By implementation, it does the following

mask_hybrid = mask_centroid + np.where(mask_centroid == 0, mask_all_touched, 0)
[9]:
r = pt.Rasterize(like=grid)
r.read_shpf(url, idxkey="iso_a3")
idxr_h = r.rasterize(strategy="hybrid", verbose=True)
idxr_h.plot()
[9]:
<matplotlib.collections.QuadMesh at 0x156bdd1c0>
../_images/notebooks_introduction_15_1.png
[10]:
(idxr_h - idxr_at).plot(cmap="viridis_r")
[10]:
<matplotlib.collections.QuadMesh at 0x156bb71d0>
../_images/notebooks_introduction_16_1.png
[11]:
(idxr_h - idxr_c).plot()
[11]:
<matplotlib.collections.QuadMesh at 0x156b6b170>
../_images/notebooks_introduction_17_1.png

Majority

Sometimes one or more shapes overlap into the same grid cell. ptolemy offers methods to calculate which shape has the largest proportion of the cell and assign the cell that shape value. Notice in the below map that the country borders are ‘clean’.

[12]:
r = pt.Rasterize(like=grid)
r.read_shpf(url, idxkey="iso_a3")
idxr_m = r.rasterize(strategy="majority", verbose=True)
idxr_m.plot()
[12]:
<matplotlib.collections.QuadMesh at 0x158c13170>
../_images/notebooks_introduction_19_1.png
[13]:
(idxr_m - idxr_h).plot(cmap="viridis_r")
[13]:
<matplotlib.collections.QuadMesh at 0x158bf7f80>
../_images/notebooks_introduction_20_1.png

It can be the case that empty area takes up the most space of a cell, but we still want to assign that to a shape with data.

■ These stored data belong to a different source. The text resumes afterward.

Relaxed structures from a DFT study of an O vacancy holding one H in amorphous In-Ga-Zn oxide (In:Ga:Zn = 2:1:2)

They can include metastable forms and reference structures, such as a clean host or a free molecule. Learned potentials proposed many of the starting structures, and made any amorphous part.

A periodic cell (Ga14HIn28O90Zn28, charge +1), relaxed in r2SCAN:
161
Lattice="12.712 0 0 0 12.712 0 0 0 12.712" pbc="T T T"
O 2.399 2.536 0.045
In 8.925 5.606 0.334
O 7.907 7.439 0.326
In 0.471 11.883 0.282
O 7.859 1.925 0.588
O 9.946 3.544 0.735
O 0.357 5.558 0.683
O 10.251 0.473 0.78
Zn 11.812 3.835 0.763
Zn 3.601 6.331 0.776
O 7.365 11.707 0.828
In 1.267 8.799 0.887
O 9.645 9.754 0.891
O 5.141 2.058 1.012
Zn 6.171 8.231 1.175
O 5.371 6.479 1.364
Zn 3.631 11.23 1.511
O 2.736 4.745 1.61
O 10.42 6.597 1.555
Ga 10.686 8.432 1.584
O 0.142 0.603 1.736
Zn 6.451 0.623 1.653
O 7.364 4.534 1.695
O 1.764 10.783 1.762
O 4.529 9.509 1.916
Zn 3.751 3.098 1.987
Zn 8.314 10.45 2.128
In 8.688 2.957 2.391
O 12.604 3.451 2.542
O 1.813 7.438 2.454
O 12.235 9.108 2.482
In 11.057 0.146 2.669
Ga 0.961 1.927 2.742
O 6.966 9.249 2.741
O 4.948 12.148 2.669
In 1.065 5.317 2.788
Ga 6.096 5.544 2.751
O 2.727 1.77 2.907
O 9.516 11.543 3.199
O 7.216 1.618 3.299
O 5.084 3.998 3.341
In 3.513 8.351 3.368
Ga 5.691 10.543 3.401
Zn 10.465 6.261 3.528
O 9.85 8.436 3.535
O 9.667 4.393 3.642
Zn 1.34 10.762 3.633
O 9.942 1.569 3.732
Ga 0.302 8.035 3.787
Zn 3.661 0.395 3.923
O 12.382 6.345 3.916
O 4.604 6.724 4.006
Zn 8.005 8.169 4.017
O 7.242 6.289 4.063
O 12.225 11.598 4.121
Ga 5.923 2.581 4.257
O 2.052 4.517 4.446
In 8.377 0.176 4.538
O 0.191 1.669 4.471
O 1.724 9.011 4.535
In 10.672 10.155 4.454
In 11.108 3.124 4.559
Zn 3.819 5.026 4.606
O 4.519 9.748 4.589
O 6.914 11.379 4.576
O 2.229 12.083 4.785
O 4.818 1.407 5.077
Ga 0.592 0.04 5.24
In 8.348 4.978 5.373
O 6.822 3.515 5.54
O 11.986 8.706 5.545
Zn 1.442 3.287 5.636
O 10.124 6.175 5.657
In 5.836 7.078 5.72
O 7.371 8.595 5.843
O 9.532 11.258 5.875
O 9.55 3.431 6.238
O 12.255 3.647 6.202
O 4.54 5.364 6.38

We have a method for that!

[14]:
r = pt.Rasterize(like=grid)
r.read_shpf(url, idxkey="iso_a3")
idxr_m_ignore = r.rasterize(strategy="majority_ignore_nodata", verbose=True)
idxr_m_ignore.plot()
[14]:
<matplotlib.collections.QuadMesh at 0x158ba8ec0>
../_images/notebooks_introduction_22_1.png
[15]:
(idxr_m_ignore - idxr_m).plot(cmap="viridis_r")
[15]:
<matplotlib.collections.QuadMesh at 0x158ebf350>
../_images/notebooks_introduction_23_1.png

Percent of area rasters

The final approach we have is to simply tell you the fraction of area in each grid cell taken up by a shape as rasterized. This produces a much larger array, since it includes a new dimension with size N_shapes.

[16]:
r = pt.Rasterize(like=grid)
r.read_shpf(url, idxkey="iso_a3")
idxr_w = r.rasterize(strategy="weighted")
[18]:
idxr_w.sel(iso_a3="USA").plot()
[18]:
<matplotlib.collections.QuadMesh at 0x15903fd40>
../_images/notebooks_introduction_26_1.png
[19]:
idxr_w.sel(iso_a3="MEX").plot()
[19]:
<matplotlib.collections.QuadMesh at 0x159018bc0>
../_images/notebooks_introduction_27_1.png